Saturday, October 23, 2010

Ant DirectoryScanner memory problems with large directory trees

I encountered a very interesting build problem this week. Hudson running out of memory when trying to parse test reports. It wasn't actually even getting to the parsing part though. Thread dump looked innocent, Ant...hmm... so I took a heap dump and examined that a bit. Top memory use? Ant's DirectoryScanner. Ant's DirectoryScanner was running out of memory just trying to round up the test report XMLs. Even with a 1.3GB max heap, it was not sufficient to scan our workspace anymore. Peculiar.

From looking at the heap dump, DirectoryScanner holds on to unincluded directories. This doesn't seem right to me... I may dig further when I have time. Simple searches showed some archived mailing list discussions, but I don't think it's related. Ant 1.6.5, 1.7.0, 1.7.1, 1.8.1 all observed this behavior for me...so I do not think it is a regression. A simple ant goal run on this workspace - pure ant, couldn't scan the dir until it had a 1400m heap, and to do so took it 96 minutes because it was still memory constrained.

The pattern being used was fairly innocent looking:
koko/dev/projects/**/target/test-reports/TEST*.xml

Except it isn't that innocent when the root workspace dir has 300k+ files, and 1,000,000+ directories in it, with some very long path names on top of it. As it turns out, that ** is expensive and should be used with great care. Even though it is only traversing our code projects, it is still a very large directory tree and it runs out of memory.

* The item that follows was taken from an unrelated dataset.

{"formula": "amorphous InGaZnO4 of low density (5.53 g/cm³)", "case": "O atom (bonded to 2 In, 1 Ga and 2 Zn; to 1 In, 1 Ga and 2 Zn without the defect; 2.54 Å from the defect) at an O vacancy holding one H (charge +1; as H on metal; the missing O was bonded to 3 In and 1 Ga; nearest metals Ga at 1.9 Å, In at 2.3 Å, In at 2.4 Å, In at 2.5 Å and In at 3.0 Å)", "xc": "r2SCAN", "remark": "not checked against measurements; a learned potential made the glass; without the cell's charged background, about 0.2 eV higher per unit of positive charge; with the core hole its sign may differ", "initial-state O 1s binding-energy shift (relative to its element's mean in the defect-free film) [eV]": -0.15, "initial-state O 1s binding-energy shift (relative to the same atom without the defect) [eV]": 0.07}
{"formula": "amorphous indium gallium zinc oxide with an atomic ratio of In:Ga:Zn = 1:1:2", "case": "O atom (bonded to 2 In and 1 Zn; 2.97 Å from the defect) at an O vacancy holding one H (charge +1; as H on metal; the missing O was bonded to 2 In and 2 Zn; nearest metals Zn at 1.8 Å, In at 2.1 Å, In at 2.3 Å, Zn at 2.5 Å and In at 3.1 Å)", "xc": "r2SCAN", "remark": "not checked against measurements; a learned potential made the glass; without the cell's charged background, about 0.2 eV higher per unit of positive charge; with the core hole its sign may differ", "initial-state O 1s binding-energy shift (relative to its element's mean in the defect-free film) [eV]": -0.03, "initial-state O 1s binding-energy shift (relative to the same atom without the defect) [eV]": 0.13}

More important than the workspace dir count, which should be getting skipped with the start of the pattern, the dir count within /projects/ is still almost 300k dirs.

Maybe this is a newbie mistake with Ant...but I'm not so sure. There are times where ** may be necessary, and I have a newfound awareness of how expensive this can be (in time taken, obviously, but more importantly in memory - it's no good if it fails because it runs out of heap...)



For a smaller directory tree on my dev machine, I wrote a short ant target that would touch 1 file, found using an include pattern similar to the above. The ** version took 24 seconds to execute on an Intel x25-m 160GB (G2) SSD. the * version took 0 seconds. The time penalty of ** would be much larger on slower, traditional hard drives...

Bear in mind, for Hudson users - Findbugs, Warnings, and other plugins typically use Ant include patterns (and I am sure Ant's DirectoryScanner), and in those cases sometimes ** is unavoidable.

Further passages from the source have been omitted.